### SET OF TASKS
• 1. What are the rows of the 3×3 array that zy_jacobian(ac_cumprod, [1,2,3]) returns in the post about Jacobians in Julia? List all of them in order.
• 2. According to the post about Jacobians in Julia, what is the number of the pull request where the author found the code for computing the Jacobian with Zygote?

[[ EXTRACTED TEXT open ]]

Trying to get my head around AD in Julia and being inspired by Jarret Revels’ example of computing the Jacobian of a cumprod()
function with ForwardDiff.jl
, I tried to see whether I could get the same done with Zygote.jl
. I got an unexpected results with a wrong answer. Maybe someone can help explain where I went wrong or what the limitations of Zygote
are.
First I realised that naive implementations of cumprod()
including Base.cumprod()
are not suitable for Zygote
due to the use of array mutation. So I came up with my own function, which avoids mutating arrays and constructs the cum-product with an array comprehension and an accumulating function.
## accumulating function
mutable struct Accu{T} <: Function
a::T
end
Accu(T::Type) = Accu(one(T))
function (c::Accu)(arg)
c.a *= arg
end
function ac_cumprod(x)
acc = Accu(eltype(x))
return [acc(el) for el in x]
end
It seems to do what it should,
julia> ac_cumprod([1,2,3])
3-element Array{Int64,1}:
1
2
6
and ForwardDiff
computes the Jacobian correctly (and so does ReverseDiff
)
julia> using ForwardDiff
julia> @btime ForwardDiff.jacobian(ac_cumprod, [1,2,3])
442.434 ns (7 allocations: 864 bytes)
3×3 Array{Int64,2}:
1 0 0
2 1 0
6 3 2
In order to compute the Jacobian with Zygote
, I used code I found in pull request #747 (slightly modified):
using Zygote
"""
zy_jacobian(f,x)
Construct the Jacobian of `f` where `x` is a real-valued array
and `f(x)` is also a real-valued array.
"""
function zy_jacobian(f, x)
y, back = Zygote.pullback(f, x)
k = length(y)
n = length(x)
J = Matrix{eltype(y)}(undef, k, n)
e_i = fill!(similar(x), 0)
@inbounds for i = 1:k
e_i[i] = oneunit(eltype(x))
J[i, :] = back(e_i)[1]
e_i[i] = zero(eltype(x))
end
J
end
Using this function to compute the Jacobian of my function, however, yields a wrong result:
julia> @btime zy_jacobian(ac_cumprod, [1,2,3])
76.221 μs (333 allocations: 12.16 KiB)
3×3 Array{Int64,2}:
1 0 0
8 4 2
54 27 18
Moreover, execution is orders of magnitude slower that with ForwardDiff
. So where did things go wrong?

[[ EXTRACTED TEXT closed ]]
[[ LISTED ENTRIES open ]]

Relaxed structures: Sc5Ge3

In Sc5Ge3, one Sc atom in 20 (8-fold site) was replaced by In, Sb or Au. All runs used one cell of 32 atoms, in which the atoms and the lattice relaxed.

In substituting for Sc (8-fold site) in Sc5Ge3 (P63/mcm), 1 in 20, relaxed in r2SCAN:
{"group": "P312", "cell": {"a": 7.961, "c": 11.755}, "sites": [["Ge", "6l", 0.0011, 0.3936, 0.3755], ["Ge", "6l", 0.3938, 0.0084, 0.8716], ["In", "1c", "1/3", "2/3", 0], ["Sc", "1d", "1/3", "2/3", 0.5], ["Sc", "1e", "2/3", "1/3", 0], ["Sc", "1f", "2/3", "1/3", 0.5], ["Sc", "2h", "1/3", "2/3", 0.2476], ["Sc", "2i", "2/3", "1/3", 0.2515], ["Sc", "6l", 0.0004, 0.242, 0.6263], ["Sc", "6l", 0.0017, 0.2446, 0.1225]]}

In substituting for Sc (8-fold site) in Sc5Ge3 (P63/mcm), 1 in 20, relaxed in PBEsol:
{"group": "P312", "cell": {"a": 7.902, "c": 11.588}, "sites": [["Ge", "6l", 0.0011, 0.3947, 0.3755], ["Ge", "6l", 0.3949, 0.0083, 0.8716], ["In", "1c", "1/3", "2/3", 0], ["Sc", "1d", "1/3", "2/3", 0.5], ["Sc", "1e", "2/3", "1/3", 0], ["Sc", "1f", "2/3", "1/3", 0.5], ["Sc", "2h", "1/3", "2/3", 0.2481], ["Sc", "2i", "2/3", "1/3", 0.2515], ["Sc", "6l", 0.0005, 0.2415, 0.6262], ["Sc", "6l", 0.0019, 0.2443, 0.1225]]}

In substituting for Sc (8-fold site) in Sc5Ge3 (P63/mcm), 1 in 20, relaxed in HSE06:
{"group": "P312", "cell": {"a": 7.956, "c": 11.747}, "sites": [["Ge", "6l", 0.0011, 0.3945, 0.3756], ["Ge", "6l", 0.3947, 0.0081, 0.8716], ["In", "1c", "1/3", "2/3", 0], ["Sc", "1d", "1/3", "2/3", 0.5], ["Sc", "1e", "2/3", "1/3", 0], ["Sc", "1f", "2/3", "1/3", 0.5], ["Sc", "2h", "1/3", "2/3", 0.2474], ["Sc", "2i", "2/3", "1/3", 0.2514], ["Sc", "6l", 0.0004, 0.2411, 0.6263], ["Sc", "6l", 0.0011, 0.2429, 0.1226]]}

Sb substituting for Sc (8-fold site) in Sc5Ge3 (P63/mcm), 1 in 20, relaxed in r2SCAN:
{"group": "P312", "cell": {"a": 7.996, "c": 11.697}, "sites": [["Ge", "6l", 0.002, 0.3937, 0.3754], ["Ge", "6l", 0.3945, 0.015, 0.8693], ["Sb", "1c", "1/3", "2/3", 0], ["Sc", "1d", "1/3", "2/3", 0.5], ["Sc", "1e", "2/3", "1/3", 0], ["Sc", "1f", "2/3", "1/3", 0.5], ["Sc", "2h", "1/3", "2/3", 0.2431], ["Sc", "2i", "2/3", "1/3", 0.2524], ["Sc", "6l", 0.0004, 0.2428, 0.627], ["Sc", "6l", 0.0036, 0.2466, 0.1221]]}

Sb substituting for Sc (8-fold site) in Sc5Ge3 (P63/mcm), 1 in 20, relaxed in PBEsol:
{"group": "P312", "cell": {"a": 7.934, "c": 11.535}, "sites": [["Ge", "6l", 0.002, 0.3948, 0.3753], ["Ge", "6l", 0.3959, 0.0143, 0.8694], ["Sb", "1c", "1/3", "2/3", 0], ["Sc", "1d", "1/3", "2/3", 0.5], ["Sc", "1e", "2/3", "1/3", 0], ["Sc", "1f", "2/3", "1/3", 0.5], ["Sc", "2h", "1/3", "2/3", 0.2438], ["Sc", "2i", "2/3", "1/3", 0.2528], ["Sc", "6l", 0.0005, 0.2424, 0.6267], ["Sc", "6l", 0.0033, 0.2455, 0.1223]]}

Sb substituting for Sc (8-fold site) in Sc5Ge3 (P63/mcm), 1 in 20, relaxed in HSE06:
{"group": "P312", "cell": {"a": 7.991, "c": 11.686}, "sites": [["Ge", "6l", 0.002, 0.3948, 0.3753], ["Ge", "6l", 0.3955, 0.0142, 0.8696], ["Sb", "1c", "1/3", "2/3", 0], ["Sc", "1d", "1/3", "2/3", 0.5], ["Sc", "1e", "2/3", "1/3", 0], ["Sc", "1f", "2/3", "1/3", 0.5], ["Sc", "2h", "1/3", "2/3", 0.2423], ["Sc", "2i", "2/3", "1/3", 0.2518], ["Sc", "6l", 0.0003, 0.2416, 0.6272], ["Sc", "6l", 0.0027, 0.2448, 0.1221]]}

Au substituting for Sc (8-fold site) in Sc5Ge3 (P63/mcm), 1 in 20, relaxed in r2SCAN:
{"group": "P312", "cell": {"a": 7.947, "c": 11.707}, "sites": [["Au", "1c", "1/3", "2/3", 0], ["Ge", "6l", 0.0019, 0.3947, 0.375], ["Ge", "6l", 0.3938, 0.0088, 0.8738], ["Sc", "1d", "1/3", "2/3", 0.5], ["Sc", "1e", "2/3", "1/3", 0], ["Sc", "1f", "2/3", "1/3", 0.5], ["Sc", "2h", "1/3", "2/3", 0.2441], ["Sc", "2i", "2/3", "1/3", 0.2506], ["Sc", "6l", 0.0002, 0.2416, 0.6274], ["Sc", "6l", 0.0036, 0.2491, 0.1196]]}

Au substituting for Sc (8-fold site) in Sc5Ge3 (P63/mcm), 1 in 20, relaxed in PBEsol:
{"group": "P312", "cell": {"a": 7.887, "c": 11.531}, "sites": [["Au", "1c", "1/3", "2/3", 0], ["Ge", "6l", 0.0016, 0.3955, 0.3747], ["Ge", "6l", 0.3948, 0.0074, 0.8749], ["Sc", "1d", "1/3", "2/3", 0.5], ["Sc", "1e", "2/3", "1/3", 0], ["Sc", "1f", "2/3", "1/3", 0.5], ["Sc", "2h", "1/3", "2/3", 0.2451], ["Sc", "2i", "2/3", "1/3", 0.2505], ["Sc", "6l", 0.0004, 0.2415, 0.627], ["Sc", "6l", 0.0033, 0.248, 0.1201]]}

Au substituting for Sc (8-fold site) in Sc5Ge3 (P63/mcm), 1 in 20, relaxed in HSE06:
{"group": "P312", "cell": {"a": 7.941, "c": 11.711}, "sites": [["Au", "1c", "1/3", "2/3", 0], ["Ge", "6l", 0.0019, 0.3957, 0.3751], ["Ge", "6l", 0.3952, 0.0081, 0.8739], ["Sc", "1d", "1/3", "2/3", 0.5], ["Sc", "1e", "2/3", "1/3", 0], ["Sc", "1f", "2/3", "1/3", 0.5], ["Sc", "2h", "1/3", "2/3", 0.2445], ["Sc", "2i", "2/3", "1/3", 0.2507], ["Sc", "6l", 0.0002, 0.2405, 0.6273], ["Sc", "6l", 0.0028, 0.2465, 0.1199]]}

[[ LISTED ENTRIES closed ]]

### YOUR RESPONSES
• 1.
- 1 0 0
- 8 4 2
- 54 27 18

• 2. #747